With this in mind, U.S. Senator Ron Wyden (D-Ore.) and U.S. Representative Jason Chaffetz (R-Utah) teamed up to write the Geolocation Privacy and Surveillance (GPS) Act. The bipartisan legislation creates a legal framework designed to give government agencies, commercial entities and private citizens clear guidelines for when and how geolocation information can be accessed and used. U.S. Representative Bob Goodlatte, Chairman of the House Judiciary Subcommittee on Intellectual Property, Competition and the Internet, endorsed the effort as an original co-sponsor.
“GPS technology is unquestionably a great tool, not just for Americans on the go and cellular companies offering services, but for law enforcement professionals looking to track suspects and catch criminals,” Wyden said. “But all tools and tactics require rules and right now, when it comes to geolocation information, the rules aren’t clear. Congressman Chaffetz and I have worked to establish rules that we believe will foster the effective use of geolocation data while protecting the privacy rights of law-abiding American citizens.”
“I think it’s great that GPS and tracking technology exists,” said Chaffetz. “What isn’t great is the idea that this technology can be used to track somebody without their knowledge. It is the job of Congress to protect and defend the United States Constitution and the personal liberties provided to American citizens under the Fourth Amendment. Quite frankly, the government and law enforcement should not be able to track somebody indefinitely without their knowledge or consent, or without obtaining a warrant from a judge.”
Overall the GPS Act:
- Provides clarity for government agencies, commercial service providers, and the public regarding the legal procedures and protections that apply to electronic devices that can be used to track the movements of individual Americans. In a recent memo, the Congressional Research Service identified a lack of cohesion throughout criminal court jurisdictions over what standards and procedures must be met in order for information gathered though GPS devices to be used in court. This lack of clarity has led to confusion among law enforcement and prosecutors who waste valuable time and resources litigating and appealing what should be clear cut rules. The GPS Act takes steps to establish clear cut rules.

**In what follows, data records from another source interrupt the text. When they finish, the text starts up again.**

Relaxed surfaces of Cu2ZnGeS4 (I-42m)

Miller indices refer to the conventional cell with roughly a = 5.3 Å, c = 10.5 Å. A slab's termination, or an adsorbate's site, needn't be the most stable one. Unless it was free, the lattice is the bulk crystal's, which may come from another functional.

A (001) slab (6 Cu, 3 Ge, 12 S and 3 Zn atoms), relaxed in r2SCAN+rVV10:
24
Lattice="5.26 0 0 0 5.26 0 0 0 30.012" pbc="T T F"
Cu 0 2.63 8.051
S 3.727 1.221 8.321
S 1.533 4.039 8.321
Zn 0 0 9.666
Ge 2.63 2.63 9.711
S 1.341 1.361 11.061
S 3.919 3.899 11.061
Cu 2.63 0 12.344
Cu 0 2.63 12.373
S 3.981 1.272 13.66
S 1.279 3.988 13.66
Ge 0 0 15.006
Zn 2.63 2.63 15.006
S 1.279 1.272 16.352
S 3.981 3.988 16.352
Cu 0 2.63 17.639
Cu 2.63 0 17.668
S 3.919 1.361 18.951
S 1.341 3.899 18.951
Zn 0 0 20.346
Ge 2.63 2.63 20.301
S 1.533 1.221 21.691
S 3.727 4.039 21.691
Cu 0 2.63 21.961

A (001) slab (6 Cu, 3 Ge, 12 S and 3 Zn atoms), relaxed in r2SCAN+rVV10 with the first 8 atoms held:
24
Lattice="5.26 0 0 0 5.26 0 0 0 28.7123" pbc="T T F"
Cu 2.63 0 12.361
Cu 0 2.63 12.361
S 3.906 1.354 13.66
S 1.354 3.906 13.66
Zn 0 0 15.006
Ge 2.63 2.63 15.006
S 1.354 1.354 16.352
S 3.906 3.906 16.352
Cu 2.63 0 7.279
Cu 0 2.63 7.279
S 3.835 1.425 8.138
S 1.425 3.835 8.138
Ge 0 0 9.613
Zn 2.63 2.63 9.769
S 1.288 1.288 11.051
S 3.972 3.972 11.051
Cu 2.63 0 17.702
Cu 0 2.63 17.702
S 3.985 1.276 18.949
S 1.276 3.985 18.949
Ge 0 0 20.389
Zn 2.63 2.63 20.401
S 1.259 1.259 21.647
S 4.001 4.001 21.647

A (112) slab (8 Cu, 4 Ge, 16 S and 4 Zn atoms), relaxed in r2SCAN+rVV10 with the first 16 atoms held:
32
Lattice="6.4672 0 0 0 7.4388 0 0 0 24.0612" pbc="T T F"
S 3.227 1.804 10.132
S 0.063 3.719 10.113
S 3.227 5.635 10.132
S 6.467 0 10.204
Ge 4.328 0 10.906
Cu 1.095 1.86 10.906
Zn 4.328 3.719 10.906
Cu 1.095 5.579 10.906
S 4.391 0 13.155
S 1.088 1.915 13.175
S 4.327 3.719 13.246
S 1.088 5.524 13.175
Zn 2.189 0 13.948
Cu 5.423 1.86 13.948
Ge 2.189 3.719 13.948
Cu 5.423 5.579 13.948
S 5.394 1.929 7.049
S 5.394 5.51 7.049
S 2.212 0 7.089
S 2.125 3.719 7.105
Zn 0.046 0 7.766
Cu 3.209 1.851 7.778
Ge 0.007 3.719 7.814
Cu 3.209 5.588 7.778
S 2.25 3.719 16.223
S 2.089 0 16.283
S 5.462 1.732 16.274
S 5.462 5.707 16.274
Cu 3.302 1.797 16.442
Zn 6.435 3.719 16.413
Cu 3.302 5.642 16.442
Ge 0.081 0 17.517

A (102) slab (12 Cu, 6 Ge, 24 S and 6 Zn atoms), relaxed in r2SCAN+rVV10:
48
Lattice="5.26 0 0 0 14.921 0 0 0 23.5536" pbc="T T F"
S 1.285 3.87 6.772
S 1.463 11.294 6.781
S 1.263 0.065 7.104
S 1.289 7.593 7.07
Zn 2.313 2.096 7.559
Cu 2.206 5.667 7.595
Cu 2.374 13.113 7.604
Ge 2.162 9.492 7.765
Cu 0.244 3.774 8.762
Cu 0.315 11.202 8.757
S 4.116 13.053 8.946
Ge 0.05 0.054 8.952
S 4.095 1.944 9.035
S 3.925 5.51 9.033
Zn 5.241 7.381 8.995
S 4.032 9.458 8.957
S 1.332 0.106 10.822
Cu 2.694 1.94 10.836
S 1.368 3.798 10.793
Cu 2.7 9.364 10.803
S 1.345 11.21 10.819
Zn 2.698 13.134 10.831
Ge 2.665 5.621 10.892
S 1.4 7.498 10.891
Cu 0.064 0.045 12.718
S 3.962 1.878 12.731
Zn 0.068 3.772 12.723
S 3.975 5.696 12.735
S 4.03 9.407 12.662
Ge 0.035 11.285 12.662
Cu 0.07 7.541 12.751
S 3.998 13.107 12.761
S 1.465 0.04 14.519
S 1.295 11.395 14.52
Ge 2.68 1.93 14.602
S 1.486 3.852 14.607
S 1.402 7.448 14.597
Zn 2.611 9.524 14.559
Cu 2.945 5.703 14.797
Cu 2.874 13.131 14.792
Ge 4.792 7.413 15.789
Cu 5.004 3.792 15.949
Cu 4.836 11.238 15.958
Zn 4.943 14.81 15.994
S 3.893 1.92 16.45
S 3.919 9.312 16.483
S 4.093 5.611 16.773
S 3.915 13.035 16.782

A (110) slab (6 Cu, 3 Ge, 12 S and 3 Zn atoms), relaxed in r2SCAN+rVV10 with the first 8 atoms held:
24
Lattice="6.4672 0 0 -2.1891 6.0855 0 0 0 23.4941" pbc="T T F"
Ge 0 0 10.789
S -0.063 2.25 10.789
Zn 2.139 3.043 10.789
S 2.14 5.383 10.789
Cu 3.234 0 12.649
Cu -1.095 3.043 12.649
S -1.088 5.312 12.594
S 3.24 2.269 12.705
Ge 2.175 3.018 6.866
S -0.07 2.439 6.966
S 1.96 5.326 6.966
Zn 6.081 0.271 7.482
Cu 3.26 0.043 8.895
S 3.195 2.3 8.872
Cu 5.341 3.003 8.895
S -1.105 5.324 8.974
S 0.033 2.3 14.488
S 2.125 5.276 14.488
Ge 2.175 3.017 14.56
Zn -2.097 6.02 14.657
Cu 2.876 0.105 15.913
Cu 5.153 3.344 15.913
S 3.222 2.282 16.355
S -1.212 5.398 16.63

- Requires the government to show probable cause and get a warrant before acquiring the geolocational information of a U.S. person, while setting out clear exceptions such as emergency or national security situations or cases of theft or fraud.
- Applies to all law enforcement acquisitions of the geolocational information of individual Americans without their knowledge, including acquisition from commercial service providers as well as from tracking devices covertly installed by the government.
- Applies to real-time tracking of a person’s movements, as well as the acquisition of records of past movements. (Real-time tracking = “Where is John Smith right now?” Acquisition of records of past movements =“Where did John Smith go on St. Patrick’s Day?”)
- Closely tracks existing wiretapping laws with regard to court procedures for getting a warrant, penalties for acting without a warrant, exclusivity of the authority, authorization without a court order, etc.
- Creates criminal penalties for surreptitiously using an electronic device to track a person’s movements that parallel those for wiretapping. (Currently, if a woman’s ex-husband taps her phone, he is breaking the law. This legislation would treat hacking her GPS to track her movements as a similar offense).
- Prohibit commercial service providers from sharing customers’ geolocational information with outside entities without customer consent.